PROBLEM >>
Establish how many lines below contain the string "orthorhombic". Respond with that number alone.

SUPPLIED MATERIAL >>
MoSeTe [P3̄m1], 2D sheet, 3 ML by LDA (remark: doubtful) -> ionization energy 4.91 eV
SrHBr [P4/nmm], neutral Br vacancy, 24-atom cell, from the pure elements by r²SCAN -> formation energy 4.38 eV
chalcopyrite CuInSe₂ [I4̄2d], (110) facet, 8.2 Å slab by GGA-PBE -> computed smallest direct gap 0.686 eV; vs experimental value: bulk CuInSe2 (chalcopyrite, I-42d): band gap 1.05 eV
PtS₂ [P3̄m1], 2D sheet, 3 ML by HSE -> computed smallest direct gap 1.734 eV
Pt₂NiCd [C2/m], (010) facet, 8.3 Å slab by LDA -> density of states within about 0.2 eV of the Fermi level 1.432 states/eV per atom
Sb₄S₃Te₃ [P1̄], neutral Sb vacancy (V_Sb) (site 2 of 2), pure-element reservoirs, 30-atom supercell by MACE-MPA-0 (machine-learned potential) -> formation energy 0.68 eV
CoAl₂ [P3̄m1] by PET-OMat-S (machine-learned potential) -> formation energy -0.02 eV/atom
LaTe [I4/mmm] by WC -> density of states within about 0.4 eV of the Fermi level 0.619 states/eV per atom
Cd₄Te₃Se [P4̄3m], Te-site Bi (Bi_Te), dopant: Bi, 16.7% by GGA-PBE -> lattice constant a 6.513 Å, mean distance from the doped site to its 4 nearest neighbours 2.868 Å, change in volume per atom 0.902 %
1T-TiTe₂ [P3̄m1], ε_biaxial = -1.6%, strain plane (0001) by r²SCAN+rVV10 -> density of states within about 0.4 eV of the Fermi level 0.452 states/eV per atom
ZrTa₂C₃ [P3̄m1], (101̄0) facet, 11.0 Å slab by r²SCAN+SOC -> density of states within about 0.2 eV of the Fermi level 0.261 states/eV per atom
cubic ScN, (001) facet, 8.9 Å slab by GGA-PBEsol -> mean distance to the nearest neighbour 2.175 Å, distance between the film's outermost nuclei 6.609 Å, shortest distance between two atoms 2.165 Å
Ga2TeSe [Cm], sheet, 1 layer by PBE+D3(BJ) (remark: doubtful) -> ionization energy 5.30 eV
hexagonal Na3Bi [P63/mmc] by GGA-PBEsol -> volume 30.5 Å³/atom
MgGe2ZnO4 [Cmmm] by RPBE (remark: doubtful: it includes the strain energy of another functional's geometry) -> formation energy -1.08 eV/atom
Pd₄Te₃SeS₄ [P1] by GGA-PBEsol -> density 6.710 g/cm³, mean distance to the nearest neighbour 2.366 Å, lattice constant a 5.844 Å, lattice constant b 5.939 Å, lattice constant c 7.242 Å, mean distance from Se to its 3 nearest neighbours 2.425 Å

Simulation summary

Task: estimate the r2SCAN result for MgIrAuIn (P4mm).
Answer: E_form -0.34 eV per atom

Q: What does r2SCAN give for LaSc₂Ni₉ (R3̄m)?
A: The product of resistivity and electron mean free path along the least favourable axis is 19.6 ×10⁻¹⁶ Ω m² and the spin polarization of the current is 11 %.

Task: estimate the r2SCAN result for Sc₄Ag (I4/mmm).
Answer: saturation magnetization 0.34 T and spin polarisation at the Fermi level 9 %

Task: estimate the r2SCAN result for Mg3AgAu (C2/m).
Answer: spectral extent of optical hyperbolicity 0.00 eV and interband ε_2 averaged over 800–2500 nm 37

Calculated properties

Formula, Symmetry, lab value, Functional, Remark, Result
half-Heusler MnPtSn, "F-43m, #216", "ordered moment 3.52 μB (cubic half-Heusler, for Mn, 2 K, powder neutron diffraction)", BEEF-vdW, -, spin magnetic moment μS on the manganese atom 3.95 Bohr magnetons
Heusler Ru2MnGa, -, -, vdW-DF-cx, -, spin magnetic moment μS on the manganese atom 2.53 Bohr magnetons
L21 Cu2MnAl, -, "ordered moment 4 μB (Heusler, for Mn)", HSE06, -, spin magnetic moment μS on the manganese atom 4.15 Bohr magnetons
zinc-blende MnS, -, "ordered moment 5 μB (β, zinc blende, for Mn)", r²SCAN+D4, -, spin magnetic moment μS on the manganese atom 4.10 Bohr magnetons
TbMnO3, Pnma, "ordered moment 3.95 μB (for Mn, the largest moment in an elliptical cycloid, at 12 K, by neutron diffraction, on a powder)", vdW-DF2, 4f moments left out, spin magnetic moment μS on the manganese atom 3.06 Bohr magnetons
MnGeP2 chalcopyrite, -, -, optB86b-vdW, -, spin magnetic moment μS on the manganese atom 3.36 Bohr magnetons
orthorhombic CaMn2O4 (calcium manganese oxide), "Pbcm, #57", "ordered moment 3.6 μB (orthorhombic, for Mn, 4.2 K)", r²SCAN+rVV10, -, spin magnetic moment μS on the manganese atom 3.17 Bohr magnetons
full-Heusler Pd2MnSn, -, "ordered moment 4.23 μB (for Mn, magnetic and neutron diffraction study)", r²SCANh, -, spin magnetic moment μS on the manganese atom 4.35 Bohr magnetons
cubic Cs2KMnF6 (cesium potassium manganese fluoride), "Fm-3m, #225", -, r²SCAN, -, spin magnetic moment μS on the manganese atom 3.23 Bohr magnetons
rhodochrosite (MnCO3), "R-3c, #167", "ordered moment 5 μB (calcite, for Mn)", r²SCAN+U, -, spin magnetic moment μS on the manganese atom 4.31 Bohr magnetons
Heusler Mn2VAl, Fm-3m, "ordered moment 1.5 μB (for Mn, give or take 0.3, by neutron diffraction), ordered moment 0.9 μB (for V, by neutron diffraction)", r²SCAN+rVV10, -, spin magnetic moment μS on the manganese atom 3.25 Bohr magnetons; spin magnetic moment μS on the vanadium atom 1.98 Bohr magnetons
pyrite-type MnTe2, Pa-3, "ordered moment 5 μB (pyrite, for Mn)", OFR2, -, spin magnetic moment μS on the manganese atom 3.56 Bohr magnetons
Bi2MnTe4, R-3m, "ordered moment 4.04 μB (for Mn, 10 K, neutron powder diffraction)", MS2, -, spin magnetic moment μS on the manganese atom 4.35 Bohr magnetons
BaMnF4, Cmc21, "ordered moment 4.8 μB (for Mn, neutron diffraction)", PBE0, -, spin magnetic moment μS on the manganese atom 4.22 Bohr magnetons
cubic Cu2MnIn intermetallic, "Fm-3m, #225", -, HSEsol, -, spin magnetic moment μS on the manganese atom 4.27 Bohr magnetons
Mn5Si3O12 garnet, -, -, rev-vdW-DF2, -, spin magnetic moment μS on the manganese atom 4.25 Bohr magnetons
BaMn2P2, I4/mmm, "ordered moment 4.2 μB (ThCr2Si2-type tetragonal, powder, for Mn, neutron diffraction)", optB86b-vdW, -, spin magnetic moment μS on the manganese atom 1.46 Bohr magnetons
MnWO4, P2/c, "ordered moment 4.5 μB (wolframite, monoclinic P2/c, for Mn, 9 K, neutron diffraction)", RPBE, -, spin magnetic moment μS on the manganese atom 4.06 Bohr magnetons
trigonal MnI2 (manganese iodide), "P-3m1, #164", "ordered moment 4.6 μB (CdI2 type, for Mn, helimagnetic phase)", PBEsol, -, spin magnetic moment μS on the manganese atom 4.34 Bohr magnetons
Mn3O4, I41/amd, "ordered moment 4.65 μB (for Mn, the largest, on the Mn²⁺ site, at 4.2 K, by neutron diffraction)", r²SCANh, -, spin magnetic moment μS on the manganese atom 4.01 Bohr magnetons
sursassite (Mn2Al3Si3O11(OH)3), -, -, r²SCAN, -, spin magnetic moment μS on the manganese atom 4.25 Bohr magnetons
AlB2-type MnB2, -, "ordered moment 2.6 μB (for Mn, by neutron diffraction)", HSE06+D3, -, spin magnetic moment μS on the manganese atom 3.42 Bohr magnetons
hexagonal MnPtGa, "P63/mmc, #194", -, PBEsol, -, spin magnetic moment μS on the manganese atom 3.39 Bohr magnetons
hexagonal LuMnO3, "P63cm, #185", "ordered moment 3.7 μB (hexagonal, for Mn, 4.2 K)", rVV10, -, spin magnetic moment μS on the manganese atom 3.03 Bohr magnetons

Crystal & System & Theory & Remark & Result \\
\hline
Si vacancy near the interface of SiO2 on Si(001) under 1.5% biaxial tension & 2.1 Å on the Si side of interface 1, site bonded to 4 Si atoms & HSE06 & one site in one model; this method missed its lab check & isotropic Si-29 hyperfine coupling of the atom with the most spin (charge state -1) -224.6 MHz \\
V_O near the interface of SiO$_{2}$ on Si$_{0.5}$Ge$_{0.5}$(001), Si$_{0.5}$Ge$_{0.5}$ lattice-matched in plane to Si & interface 2, depth 4.5 Å into a-SiO$_{2}$, 2 silicon neighbors & HSE06 & one site in one model; this method missed its lab check & isotropic Si-29 hyperfine coupling of the atom with the most spin (charge state +1) -1140.8 MHz \\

Computed values

When rhombohedral LaBiGa2O6 [R3] is calculated with DFT (PBE), the calculated VBM–CBM gap is 2.95 eV.
We ran DFT (PBEsol) on HfZr2N3 [P-3m1] and found that its calculated VBM–CBM gap is 0.00 eV.
When a two-dimensional crystal of Zr2S3Se (ε_biax = -0.8% in plane) is calculated with hybrid DFT (HSE06), the calculated VBM–CBM gap is 1.75 eV.
When 3C-SiC is calculated with r2SCANh, the calculated VBM–CBM gap is 2.30 eV. In experiments on SiC (F-43m), the band gap is 2.2 eV (3C, bulk).
When Pb2CdSn3Te6 [P4/mmm] (+1% uniaxial strain along [110], other dimensions held) is calculated with DFT (PBE), the calculated VBM–CBM gap is 0.00 eV.
When cubic double perovskite Sr2MnMoO6 [Fm-3m] is calculated with LAK, the calculated VBM–CBM gap is 0.00 eV.
We ran HSE06@PBE on orthorhombic AlB3As4 [Pmm2] and found that its calculated VBM–CBM gap is 1.17 eV.
We ran GW (G0W0@PBE) on trigonal CdZnSSe [P3m1] (at p = 6 GPa) and found that its calculated VBM–CBM gap is 1.73 eV. In experiments on Cd0.5Zn0.5S0.5Se0.5 (wurtzite, P63mc), the band gap is 2.43 eV (film, 300 K, optical transmission).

Q: What does EAM (force field) give for Zr₄Mo₅Fe₃ (#12) ([010] axis strained by +2%, remaining dimensions unchanged)?
A: The E_strain is 6.608 meV/atom and the tension-positive uniaxial stress is 6.278 GPa.

Task: estimate the SevenNet-l3i5 (machine-learned potential) result for MgCd₃ZnTe₅ (#8) (-1% (001) biaxial strain).
Answer: E_strain 1.001 meV/atom and mean in-plane stress (negative in compression) -0.467 GPa

Q: What does MACE-MPA-0 (machine-learned potential) give for Ge₃Si₃N₈ (#5) (+3% (001) biaxial strain)?
A: The E_strain is 24.96 meV/atom and the mean in-plane stress (negative in compression) is 11.78 GPa.

Q: What does SevenNet-0 (machine-learned potential) give for Sr₄RhTaO₈ (#12) (applied [100]–[010] shear of +2.25%)?
A: The E_strain is 1.087 meV/atom and the shear stress is 1.056 GPa.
Simulation summary

Q: What does TM give for tetragonal BiBrO₂Sn in I4mm?
A: The hole mass (harmonic mean over directions) is 1.173 m_e.

Task: estimate the GGA-PBEsol result for monoclinic AuC₄CsN₄Rb₂ in Cc (remark: doubtful: the cell isn't fully relaxed).
Answer: hole mass (harmonic mean over directions) 6.923 m_e, shear modulus (Hill average) 4.81 GPa, Young's modulus (Hill average) 13.04 GPa, highest zone-centre vibration of the computed cell 2093 cm⁻¹, energy of mixing from Cs3AuC4N4 and Rb3AuC4N4 in the R3c structure 1.273 meV/atom and Poisson's ratio (Hill average) 0.356

Q: What does r2SCAN+SOC give for KRbLaSbSe4 in P2/m (remark: doubtful)?
A: The hole mass (harmonic mean over directions) is 0.780 m_e.

Q: What does GGA-PBEsol give for rhombohedral Ba₃La₄S₉ in R3 (remark: doubtful)?
A: The hole mass (harmonic mean over directions) is 1.068 m_e.

Q: What does rev-vdW-DF2 give for monoclinic HfS₄Sn in C2/c?
A: The hole mass (harmonic mean over directions) is 0.527 m_e.

Task: estimate the r2SCAN+SOC result for hexagonal CdCl₃Rb in P6₃/mmc.
Answer: hole mass (harmonic mean over directions) 1.308 m_e

Task: estimate the WC result for rhombohedral Al₂RhS₆Sc in R3̄.
Answer: hole mass (harmonic mean over directions) 1.431 m_e and energy of mixing from RhAl3S6 and RhSc3S6 in the R-3 structure 26.49 meV/atom

Task: estimate the GFN1-xTB (tight binding) result for orthorhombic ordered Sn₀.₂Si₀.₈C in Imm2 (remark: doubtful).
Answer: hole mass (harmonic mean over directions) 0.859 m_e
DFT results

## SrRhPdO6 in P312, trigonal
DFT-HSE06 results
net moment: 0.3 μB/atom

## Ni7Cu2 in P-62m
EAM (force field) results
lowest optical phonon at the zone centre (negative if imaginary): 57.43 cm⁻¹

## barium aluminum sulfide (BaAl2S4) in I422, tetragonal
DFT-PBEsol results
volume: 25 Å³/atom

## Cd2MgS3 in I4/mmm, tetragonal
DFT-PBEsol results
calculated band gap: 0.5 eV

## AuI3 in P21/c
HSE06+D3(BJ) results
calculated smallest direct gap: 1.086 eV

## Sc2InAlN4 in Cm
HSEsol results
calculated band gap: 2.4 eV

## TiNbC in P-3m1, trigonal, P-3m1 order with 12% unlike pairs
DFT-PBEsol results
density of states within about 0.4 eV of the Fermi level: 0.747 states/eV per atom

## ZrSn4S4Se6 in P3m1, trigonal
rev-vdW-DF2 results
volume: 25 Å³/atom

Calculated properties

the monoclinic La<sub>6</sub>PS<sub>5</sub>(010) surface [C2/m, monoclinic] (18.6 Å thick film) was studied in HSE06 hybrid DFT, where its calculated bandgap energy equals 0.0 eV.
the tetragonal ordered W<sub>0.5</sub>Mo<sub>0.5</sub>Pt<sub>2</sub>(110) surface [P4/mmm, tetragonal] (3.9 Å thick film) was studied in HISS+SOC, where its calculated bandgap energy equals 0.0 eV.
Within HSE06 hybrid DFT, SrAuZn3 [I4mm] is found to have a calculated bandgap energy of 0.0 eV.
Within MS-PBEl, a thin film exposing the (110) face of MoWNb (~8 Å slab cut parallel to {10-10} of the hexagonal parent structure, with Co occupying the outermost W sites) is found to have a calculated bandgap energy of 0.0 eV.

DFT results

C2/m CuAl(001) grown on F-43m ZnSe(100) was studied in r²SCAN+rVV10 (remark: this method failed a lab check: work of separation), where its work of separation equals 1.15 J m-2.
Within r²SCAN+rVV10, F-43m InSb(110) grown on F-43m TiCoSb(110) is found to have a work of separation of 1.44 J m-2, a minimum interfacial distance of 2.42 angstrom and an interface dipole potential of 0.03 eV.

We ran LAK on r2SCAN geometries on a Zn atom (neighbours O at 1.93, 1.99 and 2.04 Å; H at 1.76 Å; nearest metal Zn at 3.02 Å; 1.76 Å from the defect) at an O vacancy holding two H (charge +2; as one H on metal and a hydroxyl; the missing O was bonded to 1 In, 1 Ga and 1 Zn; nearest metals Zn at 1.9 Å, In at 2.1 Å, Ga at 2.7 Å, Zn at 3.4 Å and Zn at 3.4 Å) in amorphous InGaZnO4 of low density (5.53 g/cm³) (remark: such values missed their lab check; a learned potential made the glass) and found that its quadrupole coupling C_Q of ⁶⁷Zn is -19.8 MHz and its field-gradient asymmetry η is 0.45.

TASK SOLUTION >>
3